As can be seen from the map, the number of places on it is very large; the process may generate of the order of 1000 located places per map, which we will be recording as Structured Data statements on Commons.

It would be good to have a property other than depicts (P180) to record this information. In the map to the right, the appropriate value of depicts (P180) = Essex (Q23240). The settlements of West Ham, Leyton, and Wanstead only appear as 3 small places out of a thousand, close to the border with Middlesex. For user convenience, efficiency of querying, and clarity, it is useful not to overload the main depicts (P180) statement with this information, and still less use main subject (P921) but to keep it segregated and record it separately with a different property -- the relationships are of a different nature. We shall also be exploring whether it is possible to emit the information again in a IIIF manifest, a test of the ability of Structured Data on Commons to support annotation at scale.

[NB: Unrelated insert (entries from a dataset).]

Relaxed point defects in GeCdLiCuS4 (Pna21)

Each is one defect in a periodic cell, named by the atoms that it adds and removes. Nearby atoms may have rearranged, and its site needn't be the most stable one. Unless it was free, the lattice is the bulk crystal's, which may come from another functional.

One S vacancy (Cd8Cu8Ge8Li8S31, charge +2), loosely relaxed in r2SCAN:
63
Lattice="0 7.7261 -6.3788 0 7.7261 6.3788 13.3763 0 0" pbc="T T T"
Cd 11.121 7.849 -6.271
S 4.609 7.633 -4.161
S 1.201 5.545 -4.084
S 7.811 6.046 -4.139
S 7.667 9.591 -3.947
S 0.961 9.681 -3.935
S 11.007 7.951 -3.755
Cd 9.008 4.065 -3.172
Li 5.534 5.695 -3.206
Li 12.339 5.885 -3.204
Cd 2.306 7.65 -3.154
Ge 8.825 7.808 -3.222
Cu 12.144 9.916 -3.179
Ge 2.136 11.452 -3.194
Cu 5.486 9.466 -3.143
Cd 9.344 11.124 -2.975
S 2.02 3.817 -0.978
S 8.718 7.778 -0.981
S 2.04 11.544 -0.974
S 5.512 1.663 -0.87
S 12.201 2.2 -0.874
S 5.527 9.403 -0.874
S 12.19 9.967 -0.888
S 5.568 5.771 -0.775
S 12.358 5.788 -0.769
S 5.625 13.544 -0.79
S 12.359 13.525 -0.695
S 9.002 3.963 -0.614
Cu 7.768 5.794 -0.635
S 2.341 7.573 -0.607
S 9.04 11.772 -0.602
Cd 11.061 7.849 -0.093
Li 1.101 1.875 0.011
Li 7.726 1.953 0.017
Cd 4.297 3.71 0.023
Ge 11.2 4.018 -0.037
Cu 1.174 5.689 0.008
Ge 4.506 7.613 -0.01
Li 1.098 9.607 -0.011
Li 7.761 9.726 -0.003
Cd 4.333 11.476 0.014
Cu 1.19 13.41 0.019
Cu 7.778 13.605 -0.039
Ge 4.477 15.329 0
Ge 11.217 11.749 0.053
S 11.329 4.087 2.192
S 4.749 7.625 2.213
S 1.211 5.562 2.294
S 11.32 11.655 2.273
S 1.066 9.672 2.421
S 4.293 3.586 2.548
S 11.115 7.926 2.505
S 7.693 9.64 2.459
S 4.353 11.389 2.551
Li 5.271 5.604 3.246
Cd 2.405 7.641 3.191
Cu 5.493 9.52 3.241
Cu 12.291 9.803 3.224
Ge 2.187 11.475 3.185
Li 12.403 5.899 3.28
Ge 9.201 8.394 3.405
S 8.791 7.746 5.421
S 2.331 7.566 5.733

One S vacancy (Cd8Cu8Ge8Li8S31, charge -2), relaxed in r2SCAN:
63
Lattice="0 7.7261 -6.3788 0 7.7261 6.3788 13.3763 0 0" pbc="T T T"
Ge 4.602 7.521 -6.14
S 7.739 6.017 -4.096
S 1.333 5.728 -4.03
S 7.504 9.529 -3.904
S 1.064 9.62 -3.893
S 10.981 7.893 -3.834
Cd 3.148 7.819 -3.289
Cd 8.967 3.955 -3.194
Li 12.411 5.889 -3.225
Li 5.415 6.101 -3.18
Ge 8.798 7.802 -3.225
Cu 12.247 9.761 -3.196
Ge 2.153 11.442 -3.197
Cd 8.881 11.58 -3.177
Cu 5.263 9.326 -3.112
S 2.047 3.824 -0.979
S 8.747 7.74 -0.988
S 2.063 11.585 -0.964
S 5.744 13.43 -0.97
S 5.539 1.683 -0.925
S 12.198 2.172 -0.888
S 12.216 9.877 -0.886
S 5.492 9.405 -0.794
S 12.333 5.727 -0.745
S 5.591 5.849 -0.714
S 12.36 13.447 -0.742
S 8.99 3.998 -0.639
S 2.292 7.578 -0.599
S 9.033 11.708 -0.627
Cd 11.078 0.059 0
Li 1.117 1.867 0.036
Li 7.696 1.946 -0.007
Cd 4.379 3.698 -0.031
Ge 11.159 3.954 -0.007
Cu 1.183 5.684 0.025
Cu 7.796 5.901 -0.008
Cd 11.056 7.793 0.008
Li 1.144 9.625 -0.026
Li 7.747 9.671 -0.01
Cd 4.41 11.571 -0.009
Ge 11.197 11.672 -0.005
Cu 7.804 13.59 -0.016
Ge 4.418 7.633 0.062
Cu 1.197 13.464 0.06
S 11.228 3.872 2.227
S 11.307 11.669 2.234
S 1.179 5.549 2.312
S 7.89 6.022 2.272
S 4.616 7.717 2.276
S 7.744 9.588 2.417
S 1.074 9.781 2.403
S 4.32 3.602 2.533
S 11.067 7.886 2.563
S 4.401 11.555 2.559
Li 5.564 5.685 3.074
Li 12.297 5.795 3.184
Ge 8.887 7.812 3.189
Cu 5.528 9.629 3.188
Cu 12.257 9.804 3.187
Ge 2.215 11.588 3.167
Cd 2.304 7.677 3.283
S 8.764 7.738 5.418
S 2.306 7.618 5.758

One S vacancy (Cd8Cu8Ge8Li8S31, charge -1, atomic moments summing to 0.6 μB), relaxed in r2SCAN:
63
Lattice="0 7.7261 -6.3788 0 7.7261 6.3788 13.3763 0 0" pbc="T T T"
Cd 11.206 7.996 -5.415
S 4.589 7.675 -4.179
S 1.218 5.52 -4.109
S 7.773 6.009 -4.11
S 7.616 9.63 -4.013
S 1.072 9.699 -4.007
Ge 9.035 7.85 -3.461
Cd 8.953 3.999 -3.196
Li 12.414 5.672 -3.197
Li 5.592 5.762 -3.195
Cd 2.294 7.632 -3.176
Cu 5.488 9.529 -3.179
Cu 12.354 9.935 -3.223
Ge 2.202 11.506 -3.221
S 8.78 7.778 -1.132
S 2.078 3.823 -0.971
S 12.171 9.904 -0.958
S 2.049 11.553 -0.987
S 5.509 1.673 -0.912
S 5.507 9.417 -0.893
S 12.107 2.119 -0.832
S 12.316 5.771 -0.786
S 5.663 5.852 -0.753
S 5.66 13.577 -0.794
S 8.998 4.038 -0.638
S 2.315 7.567 -0.632
S 8.991 11.72 -0.649
S 12.235 13.594 -0.625
Li 1.038 1.881 -0.072
Li 7.798 1.914 -0.045
Cd 4.4 3.773 0.016
Ge 11.168 3.971 -0.038
Cu 1.126 5.673 0.007
Cu 7.901 5.981 -0.034
Ge 4.492 7.624 -0.015
Cd 10.967 7.83 0.013
Li 1.048 9.626 -0.016
Li 7.815 9.626 -0.015
Cd 4.367 11.527 -0.006
Ge 11.163 11.725 -0.034
Cu 1.069 13.398 -0.04
Cu 7.866 13.66 -0.014
Ge 4.484 15.337 -0.03
S 11.25 3.898 2.207
S 4.601 7.682 2.212
S 11.284 11.581 2.208
S 1.106 5.549 2.295
S 7.909 6.082 2.29
S 1.017 9.698 2.445
S 11.084 7.861 2.541
S 7.775 9.576 2.466
S 4.384 11.412 2.548
S 4.378 3.725 2.556
Li 5.649 5.77 3.147
Cd 8.901 3.898 3.176
Cd 2.291 7.618 3.186
Cu 5.568 9.522 3.177
Ge 2.218 11.458 3.178
Li 12.241 5.832 3.304
Ge 8.943 7.819 3.291
Cu 12.19 9.742 3.269
S 8.963 7.742 5.502
S 2.31 7.553 5.73

One S vacancy (Cd8Cu8Ge8Li8S31, charge +1, atomic moments summing to 0.7 μB), relaxed in r2SCAN:
63
Lattice="0 7.7261 -6.3788 0 7.7261 6.3788 13.3763 0 0" pbc="T T T"
S 4.61 7.639 -4.162
S 1.181 5.559 -4.082
S 7.863 5.99 -4.075
S 7.679 9.565 -3.95
S 0.971 9.694 -3.93
S 11.016 7.949 -3.821
Li 5.576 5.703 -3.206
Li 12.305 5.913 -3.205
Cd 2.307 7.654 -3.157
Ge 8.857 7.786 -3.209
Cu 5.494 9.476 -3.152
Cu 12.135 9.892 -3.183
Ge 2.141 11.47 -3.192
Cd 9.004 3.881 -3.143
Cd 9.312 11.148 -2.968
S 2.02 3.822 -0.974
S 8.768 7.813 -0.968
S 2.054 11.55 -0.97
S 5.5 1.674 -0.892
S 12.186 2.206 -0.862
S 5.514 9.403 -0.882
S 12.17 9.946 -0.892
S 5.587 5.789 -0.759
S 12.331 5.794 -0.774
S 5.665 13.55 -0.754
S 12.356 13.512 -0.725
S 8.99 3.993 -0.579
Cu 7.791 5.854 -0.591
S 2.326 7.57 -0.609
S 9.025 11.797 -0.592
Cd 11.027 0.093 0.01
Li 1.081 1.876 0.008
Li 7.73 1.952 -0.01
Cd 4.308 3.718 0.017
Ge 11.184 4.022 -0.025
Cu 1.14 5.689 0.008
Ge 4.495 7.618 -0.007
Li 1.076 9.618 -0.02
Li 7.746 9.736 0.043
Cd 4.355 11.492 0.027
Ge 11.207 11.742 0.038
Cu 1.173 13.411 0.016
Cu 7.866 13.732 0.008
Ge 4.492 15.335 -0.008
Cd 11.078 7.843 0.072
S 11.33 4.077 2.206
S 4.709 7.643 2.218
S 1.192 5.564 2.297
S 11.317 11.682 2.261
S 7.712 9.607 2.43
S 1.05 9.686 2.419
S 4.304 3.614 2.552
S 11.098 7.984 2.586
S 4.339 11.397 2.567
Ge 8.871 7.73 3.109
Li 12.341 5.977 3.222
Cd 2.374 7.648 3.197
Cu 5.554 9.546 3.196
Cu 12.27 9.848 3.237
Ge 2.175 11.489 3.185
Li 5.313 5.637 3.264
S 8.755 7.812 5.381
S 2.333 7.565 5.741

One S vacancy (Cd8Cu8Ge8Li8S31), relaxed in r2SCAN:
63
Lattice="0 7.7261 -6.3788 0 7.7261 6.3788 13.3763 0 0" pbc="T T T"
S 4.626 7.654 -4.161
S 1.19 5.576 -4.075
S 7.909 5.978 -4.052
S 7.701 9.576 -3.952
S 1.009 9.716 -3.931
S 11.046 7.947 -3.842
Li 5.622 5.718 -3.217
Li 12.298 5.907 -3.205
Cd 2.322 7.665 -3.159
Ge 8.893 7.791 -3.212
Cu 5.512 9.5 -3.157
Cu 12.17 9.871 -3.18
Ge 2.168 11.496 -3.185
Cd 9.25 11.273 -3.003
S 2.045 3.845 -0.968
S 8.791 7.83 -0.975
S 2.066 11.56 -0.962
S 5.512 1.685 -0.896
S 12.205 2.213 -0.868
S 5.519 9.413 -0.883
S 12.167 9.93 -0.886
S 5.607 5.808 -0.759
S 12.329 5.807 -0.768
S 5.675 13.56 -0.751
S 12.354 13.511 -0.73
S 9.01 4.007 -0.583
Cu 7.813 5.872 -0.578
S 2.329 7.589 -0.611
S 9.018 11.798 -0.593
Cd 10.994 0.107 -0.031
Li 1.082 1.903 0.001
Li 7.768 1.947 -0.02
Cd 4.335 3.732 0.02
Ge 11.202 4.016 -0.021
Cu 1.135 5.704 0.01
Ge 4.5 7.628 -0.002
Li 1.063 9.637 0.001
Cd 4.372 11.508 0.035
Ge 11.207 11.737 0.035
Cu 1.17 13.421 0.02
Cu 7.879 13.734 0.034
Ge 4.505 15.347 -0.012
Li 7.757 9.731 0.067
Cd 11.072 7.844 0.155
S 11.341 4.047 2.217
S 4.682 7.652 2.221
S 1.196 5.577 2.303
S 11.337 11.68 2.251
S 7.732 9.547 2.425
S 1.038 9.723 2.439
S 4.339 3.659 2.561
S 11.035 7.916 2.629
S 4.363 11.412 2.572
Ge 8.729 7.468 3.064
Li 5.456 5.681 3.24
Li 12.318 5.976 3.212
Cd 2.35 7.681 3.197
Cu 5.575 9.538 3.191
Cu 12.211 9.798 3.223
Ge 2.195 11.501 3.185
Cd 9.015 11.513 3.22
S 8.741 7.819 5.382
S 2.339 7.578 5.745

One S vacancy (Cd8Cu8Ge8Li8S31, charge +2), relaxed in HSE06:
63
Lattice="0 7.7261 -6.3788 0 7.7261 6.3788 13.3763 0 0" pbc="T T T"
S 1.253 5.599 -4.093
S 7.804 6.04 -4.066
S 7.725 9.576 -3.981
S 1.063 9.695 -3.977
S 11.002 7.83 -3.841
Cd 9.031 3.957 -3.199
Li 12.266 5.816 -3.222
Ge 8.868 7.805 -3.195
Cu 12.176 9.731 -3.2
Ge 2.182 11.466 -3.176
Li 5.704 5.638 -3.051
Cu 5.745 9.857 -2.96
Cd 1.938 7.655 -2.897
S 2.039 3.84 -0.976
S 8.729 7.779 -0.994
S 2.063 11.511 -0.972
S 5.566 1.75 -0.86
S 12.193 2.162 -0.886
S 12.197 9.885 -0.888
S 12.308 5.751 -0.787
S 5.562 9.418 -0.756
S 12.322 13.477 -0.775
S 9.052 4.002 -0.665
S 5.651 5.85 -0.702
S 9.053 11.704 -0.667
S 5.672 13.54 -0.704
S 2.356 7.61 -0.472
Cd 11.047 0.08 0.004
Li 1.048 1.934 -0.038
Li 7.904 1.982 -0.009
Cd 4.298 3.845 0.02
Ge 11.196 3.96 -0.03
Cu 1.108 5.686 0.039
Cu 7.92 5.89 0.026
Cd 11.032 7.805 -0.001
Li 1.026 9.658 0.047
Li 7.865 9.701 0.036
Ge 11.201 11.686 -0.031
Cu 1.156 13.408 -0.047
Cu 7.955 13.611 0.005
Ge 4.538 7.62 0.058
Cd 4.308 11.454 0.069
S 11.323 3.894 2.18
S 11.321 11.646 2.178
S 1.145 5.505 2.342
S 7.872 6.02 2.326
S 4.622 7.659 2.276
S 7.773 9.603 2.435
S 1.035 9.768 2.445
S 4.328 3.639 2.54
S 11.031 7.841 2.534
S 4.361 11.49 2.593
Li 5.635 5.676 3.117
Cd 2.233 7.656 3.057
Cd 9.035 3.928 3.174
Li 12.234 5.814 3.188
Ge 8.894 7.812 3.174
Cu 5.57 9.58 3.169
Cu 12.144 9.755 3.192
Ge 2.199 11.513 3.201
S 8.752 7.776 5.384
S 2.356 7.587 5.719
Ge 4.512 7.622 5.723

One S vacancy (Cd8Cu8Ge8Li8S31, charge +1, atomic moments summing to 0.6 μB), relaxed in HSE06:
63
Lattice="0 7.7261 -6.3788 0 7.7261 6.3788 13.3763 0 0" pbc="T T T"
S 1.246 5.584 -4.098
S 7.806 6.037 -4.071
S 7.726 9.573 -3.996
S 1.069 9.721 -3.991
S 11.003 7.831 -3.846
Cd 9.015 3.95 -3.2
Li 12.28 5.812 -3.224
Ge 8.865 7.803 -3.203
Cu 12.191 9.734 -3.203
Ge 2.197 11.492 -3.186
Li 5.647 5.7 -3.117
Cd 2.019 7.666 -2.998
Cu 5.732 9.867 -2.979
S 2.06 3.837 -0.973
S 8.738 7.778 -0.998
S 2.073 11.522 -0.982
S 5.534 1.689 -0.896
S 12.201 2.157 -0.885
S 12.208 9.874 -0.884
S 12.314 5.739 -0.782
S 5.54 9.423 -0.774
S 12.326 13.454 -0.774
S 5.639 13.567 -0.751
S 9.043 3.989 -0.661
S 5.636 5.857 -0.746
S 9.045 11.701 -0.661
S 2.358 7.61 -0.55
Li 1.091 1.885 -0.063
Li 7.796 1.968 -0.062
Cu 1.191 13.448 -0.051
Cd 11.05 0.066 -0.012
Cd 4.373 3.766 -0.037
Ge 11.191 3.95 -0.034
Cu 1.144 5.697 0.029
Cu 7.894 5.887 0.01
Ge 4.524 7.618 0.037
Cd 11.039 7.796 0
Li 1.064 9.654 0.032
Li 7.831 9.696 0.021
Cd 4.357 11.531 0.03
Ge 11.195 11.672 -0.037
Cu 7.855 13.593 -0.018
Ge 4.516 15.365 0.007
S 11.311 3.894 2.181
S 4.624 7.666 2.243
S 11.311 11.637 2.177
S 1.176 5.542 2.334
S 7.855 6.018 2.316
S 7.76 9.597 2.432
S 1.057 9.746 2.44
S 4.337 3.666 2.514
S 11.022 7.834 2.537
S 4.354 11.493 2.572
Cd 9.015 3.931 3.177
Li 5.6 5.724 3.182
Li 12.266 5.81 3.181
Cd 2.3 7.661 3.196
Ge 8.879 7.806 3.175
Cu 5.534 9.575 3.172
Cu 12.169 9.75 3.183
Ge 2.201 11.501 3.203
S 8.751 7.757 5.385
S 2.352 7.61 5.734

One S vacancy (Cd8Cu8Ge8Li8S31), relaxed in HSE06:
63
Lattice="0 7.7261 -6.3788 0 7.7261 6.3788 13.3763 0 0" pbc="T T T"
Ge 4.299 7.643 -5.998
S 1.293 5.628 -4.07
S 7.81 6.037 -4.035
S 7.731 9.572 -3.969
S 1.156 9.671 -3.959
S 11.006 7.84 -3.833
Cd 2.805 7.696 -3.57
Cd 9.007 3.932 -3.174
Li 5.61 5.692 -3.154
Li 12.36 5.849 -3.217
Ge 8.87 7.805 -3.178
Cu 12.264 9.72 -3.198
Ge 2.198 11.505 -3.219
Cu 5.708 9.871 -2.987
S 2.047 3.805 -1.007
S 8.743 7.782 -0.969
S 2.048 11.549 -1.011
S 12.184 2.154 -0.889
S 2.472 7.577 -0.922
S 12.189 9.884 -0.874
S 12.322 5.735 -0.768
S 5.663 5.847 -0.767
S 5.556 9.437 -0.782
S 12.293 13.449 -0.777
S 5.418 1.6 -0.716
S 9.04 3.981 -0.628
S 9.006 11.71 -0.633
S 5.49 13.651 -0.603
Cu 1.244 5.758 -0.073
Li 1.132 9.566 -0.122
Cd 11.034 0.065 -0.002
Li 1.059 1.9 -0.019
Li 7.715 1.943 -0.037
Cd 4.365 3.774 -0.044
Ge 11.197 3.95 -0.022
Cu 7.89 5.888 0.04
Ge 4.507 7.613 -0.031
Cd 11.053 7.789 0.012
Cd 4.329 11.524 0.038
Ge 11.166 11.679 -0.023
Cu 1.162 13.434 -0.002
Cu 7.75 13.597 0.012
Li 7.808 9.691 0.075
S 11.323 3.876 2.196
S 4.576 7.652 2.181
S 11.301 11.666 2.194
S 1.203 5.564 2.259
S 7.826 6.015 2.356
S 1.059 9.745 2.351
S 4.357 3.729 2.529
S 7.701 9.583 2.502
S 11.003 7.841 2.556
S 4.356 11.427 2.593
Cd 9.022 3.931 3.197
Li 12.301 5.808 3.161
Cd 2.29 7.682 3.219
Ge 8.858 7.803 3.206
Cu 12.194 9.764 3.163
Ge 2.189 11.503 3.162
Li 5.555 5.807 3.317
Cu 5.451 9.47 3.334
S 8.721 7.74 5.415
S 2.25 7.625 5.714

One S vacancy (Cd8Cu8Ge8Li8S31, charge -1, atomic moments summing to 0.6 μB), relaxed in HSE06:
63
Lattice="0 7.7261 -6.3788 0 7.7261 6.3788 13.3763 0 0" pbc="T T T"
Ge 4.459 7.619 -6.086
S 1.358 5.74 -4.021
S 7.763 6.017 -4.046
S 7.619 9.526 -3.935
S 1.137 9.65 -3.918
S 10.977 7.843 -3.837
Cd 3.052 7.837 -3.354
Cd 8.984 3.93 -3.19
Li 12.414 5.863 -3.23
Li 5.47 5.955 -3.172
Ge 8.83 7.787 -3.206
Cu 12.261 9.725 -3.195
Ge 2.167 11.49 -3.207
Cu 5.382 9.465 -3.077
S 2.055 3.816 -1.004
S 8.744 7.75 -0.99
S 2.062 11.573 -0.991
S 12.201 2.153 -0.874
S 12.205 9.873 -0.862
S 5.495 1.658 -0.846
S 12.315 5.714 -0.763
S 5.511 9.405 -0.779
S 12.326 13.436 -0.755
S 5.599 13.577 -0.792
S 5.601 5.86 -0.743
S 2.369 7.607 -0.71
S 9.021 3.963 -0.641
S 9.029 11.691 -0.636
Li 1.144 9.621 -0.059
Cd 11.056 0.052 -0.006
Li 1.107 1.891 0.015
Li 7.712 1.927 -0.025
Cd 4.373 3.737 -0.04
Ge 11.176 3.938 -0.022
Cu 1.227 5.725 -0.013
Cu 7.835 5.874 0.013
Ge 4.451 7.62 0.042
Cd 11.052 7.777 0.003
Li 7.779 9.664 0.016
Cd 4.375 11.556 0.001
Ge 11.184 11.668 -0.017
Cu 1.224 13.473 0.043
Cu 7.779 13.58 -0.007
S 11.273 3.866 2.198
S 4.598 7.672 2.246
S 11.301 11.676 2.203
S 1.18 5.569 2.305
S 7.852 6.004 2.329
S 7.739 9.569 2.441
S 1.082 9.801 2.373
S 4.321 3.656 2.529
S 11.029 7.84 2.553
S 4.371 11.531 2.563
Cd 8.953 3.87 3.19
Li 5.552 5.731 3.205
Li 12.289 5.784 3.18
Cd 2.29 7.707 3.236
Ge 8.874 7.795 3.187
Cu 5.472 9.579 3.231
Cu 12.217 9.778 3.171
Ge 2.205 11.584 3.159
S 8.748 7.736 5.398
S 2.307 7.649 5.715

One S vacancy (Cd8Cu8Ge8Li8S31, charge -2), relaxed in HSE06:
63
Lattice="0 7.7261 -6.3788 0 7.7261 6.3788 13.3763 0 0" pbc="T T T"
Ge 4.621 7.526 -6.143
S 7.733 6.025 -4.06
S 1.304 5.732 -4.009
S 7.563 9.523 -3.916
S 1.081 9.647 -3.906
S 10.958 7.855 -3.837
Cd 3.116 7.805 -3.282
Cd 8.961 3.947 -3.199
Li 12.396 5.867 -3.215
Li 5.396 6.126 -3.17
Ge 8.802 7.796 -3.221
Cu 12.232 9.744 -3.193
Ge 2.149 11.459 -3.208
Cd 8.898 11.588 -3.175
Cu 5.255 9.313 -3.106
S 2.054 3.819 -1
S 8.748 7.747 -1
S 2.072 11.572 -0.985
S 5.724 13.444 -0.985
S 5.548 1.698 -0.905
S 12.215 2.162 -0.856
S 12.225 9.871 -0.853
S 5.504 9.406 -0.761
S 12.313 5.709 -0.749
S 5.564 5.864 -0.721
S 12.336 13.431 -0.746
S 9.013 3.968 -0.648
S 2.311 7.623 -0.581
S 9.049 11.677 -0.626
Cd 11.075 0.053 -0.005
Li 1.149 1.874 0.036
Li 7.707 1.934 -0.016
Cd 4.377 3.706 -0.033
Ge 11.163 3.939 -0.013
Cu 1.223 5.703 0.026
Cu 7.801 5.88 -0.011
Cd 11.055 7.782 0.005
Li 1.16 9.646 -0.014
Li 7.755 9.656 0.001
Cd 4.409 11.579 -0.025
Ge 11.197 11.66 -0.008
Cu 1.237 13.481 0.047
Cu 7.803 13.574 -0.018
Ge 4.424 7.642 0.064
S 11.226 3.881 2.209
S 11.293 11.676 2.217
S 1.17 5.565 2.34
S 7.879 6.018 2.3
S 4.619 7.703 2.268
S 7.758 9.575 2.417
S 1.095 9.792 2.403
S 4.299 3.624 2.527
S 4.365 11.605 2.543
S 11.044 7.852 2.56
Li 5.544 5.688 3.075
Li 12.289 5.779 3.188
Ge 8.882 7.804 3.182
Cu 5.477 9.653 3.191
Cu 12.24 9.788 3.188
Ge 2.199 11.602 3.157
Cd 2.312 7.687 3.278
S 8.767 7.745 5.398
S 2.35 7.643 5.749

The statements will be accompanied by the qualifiers object named as (P1932), to record the name as given on the map, and relative position within image (P2677) to record where on the map the image locates the place.

A question still to be evaluated is whether SDC and the SDC user interface will be able to cope well with such a large number of statements, all of the same kind. The technical view on the phabricator ticket raised by the WikiProject on this point (phab:T275286) seems to be "try it and see". But it may be that when there are a very large number of statements of a particular kind, it would be advantageous to put them in a collapse-box. This would be another reason to keep the principal depicts (P180) statements separate from the statements for named places, so they would remain visible.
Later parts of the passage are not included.